According to the opinion, a company holding an AGM with shareholders
attending online must allow those shareholders to verbally ask questions in
real time and without an intermediary. This aligns with the IoDSA’s
previous comments on this matter, in which we noted that whilst the section
does not specifically state that verbal communication is required, the spirit
of the section should be interpreted to allow sufficient engagement at the AGM,
as would have taken place had the meeting taken place in-person.
The Institute of Directors in South Africa (IoDSA) welcomes this
clarification from the CIPC. “If you consider the Companies Act and King IV in
substance over form, shareholders should have a right to be heard at an AGMs,”

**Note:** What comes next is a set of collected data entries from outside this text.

SiH<sub>3</sub>BrClF in Pnma by PET-MAD-S 1.6+D3(BJ) (machine-learned potential) -> atomic volume 19.3 Å^3/atom
C<sub>8</sub>H<sub>2</sub>F<sub>4</sub>O<sub>4</sub> in C2/m, under 4.5 GPa by PET-MAD-S 1.6+D3(BJ) (machine-learned potential) -> atomic volume 9.7 Å^3/atom
Nb<sub>3</sub>Mo<sub>13</sub> in Amm2, -2.4% biaxial strain parallel to (001) by r²SCAN+D3(BJ) -> atomic volume 15.4 Å^3/atom
Ta<sub>2</sub>FeSi<sub>2</sub> in P4/mbm, under 8 GPa by PET-OMat-S (machine-learned potential) -> atomic volume 13.8 Å^3/atom
TiPdGe in P-62m by PET-OMat-S (machine-learned potential) -> atomic volume 15.9 Å^3/atom [experimental value: volume = 15.52 Å³/atom (293 K, diffraction)]
Ti<sub>2</sub>NbWC<sub>3</sub> in Cm, -1.2% biaxial strain parallel to (001) by PBEsol -> atomic volume 11.2 Å^3/atom
Cu<sub>2</sub>Li<sub>2</sub>MoO<sub>4</sub> in C2/m by r2SCAN -> atomic volume 9.9 Å^3/atom
Hf2CoNiSi4 in Pm by HSE06 -> atomic volume 13.8 Å^3/atom
Nb<sub>2</sub>Ni<sub>2</sub>Zn<sub>3</sub> in C2/m, under uniaxial strain of +2% in the [010] direction by r2SCAN -> atomic volume 14.1 Å^3/atom
Ti<sub>3</sub>GaN<sub>2</sub> in P6<sub>3</sub>/mmc, under 7.5 GPa by PBEsol -> atomic volume 11.1 Å^3/atom
InGaSe3 in P63/mmc by optB88-vdW -> atomic volume 26.2 Å^3/atom
ZrNiSi<sub>3</sub> in Cmmm, under 12 GPa by HSE06 -> atomic volume 13.9 Å^3/atom
KMg<sub>4</sub>PAs<sub>2</sub> in P4/mmm by PBEsol -> atomic volume 24.3 Å^3/atom
CaInI<sub>3</sub> in R3m by PBEsol -> atomic volume 45.5 Å^3/atom
IrMn<sub>8</sub> in I4/mmm by HSE06 (remark: not the ground state; doubtful) -> atomic volume 10.8 Å^3/atom
Ta<sub>4</sub>Pt<sub>5</sub>Pd in P4/mmm, under uniaxial strain of +3% in the [100] direction by r2SCAN -> atomic volume 16.2 Å^3/atom
CuGa<sub>2</sub>PS<sub>2</sub> in I-4m2, under uniaxial strain of +4.5% in the [001] direction by AM05 -> atomic volume 19.3 Å^3/atom
InBPAs in Pmn21 by MACE-MPA-0 (machine-learned potential) -> atomic volume 19.6 Å^3/atom
Fe<sub>2</sub>InSi in P4/mmm by r2SCAN (remark: doubtful: it relaxed to a cell whose proportions differ from the given one's by over 8%) -> atomic volume 13.7 Å^3/atom
ZrNbMo<sub>2</sub>Cr<sub>4</sub>C<sub>4</sub> in I4mm, under 2.5 GPa by r2SCAN -> atomic volume 11.4 Å^3/atom
Cu<sub>2</sub>CdSiSe<sub>2</sub>Te<sub>2</sub> in C2 by PBEsol -> atomic volume 24.5 Å^3/atom
Ag<sub>5</sub>Pd<sub>3</sub>Al in Imm2 by CHGNet 0.3.0 (machine-learned potential) -> atomic volume 16.7 Å^3/atom
tetragonal TaRu, under 4 GPa by r2SCAN -> atomic volume 15.6 Å^3/atom [experimental value: TaRu (P4/mmm) at ambient pressure: volume = 15.79 Å³/atom (diffraction)]
HfTa<sub>2</sub>S<sub>2</sub>Se<sub>4</sub> in P3m1 by r²SCAN+D3(BJ) -> atomic volume 22.7 Å^3/atom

says Parmi Natesan, CEO of the IoDSA. “It is imperative that companies ensure
that AGMs not only comply with the form of the law but that they also enable
easy, unrestricted and effective shareholder participation during the meetings,
in substance.”
“Whilst engagement between companies and shareholders can take place at any
time, the AGM is the key point of formal engagement and the main opportunity for
shareholders to exercise their voting rights, raise concerns and ask
questions,” explains Natesan.
A key, but often neglected voting resolution at AGMs is the appointment of
directors. Shareholders have the legal right and obligation to appoint directors
to oversee the company. Those directors, in turn, have a legal obligation to
act in the company’s best interests and can be held personally liable if they
do not do so. A big emphasis at AGMs should therefore be ensuring that
the right people are appointed to the board and that they are held properly
accountable.
Shareholders need to be confident that they are appointing directors in whom
they have full trust. They then need to allow these directors to exercise their
discretion in the fulfilment of their duties while holding those directors
accountable. They should also consider when the removal of a director is
appropriate as this is another powerful and important tool that a shareholder
has to protect the company’s interests.
In relation to the AGM resolution on director appointments, questions asked
should therefore be aimed at determining whether board members have the
necessary knowledge, skills, experience, independence, personal competencies,
track record and even sufficient time available to effectively serve on the
board.
“In summary, shareholders now have confirmation of their right to be heard
at virtual AGMs and are encouraged to use their voice effectively in exercising
their voting rights and holding the directors accountable,” says Natesan.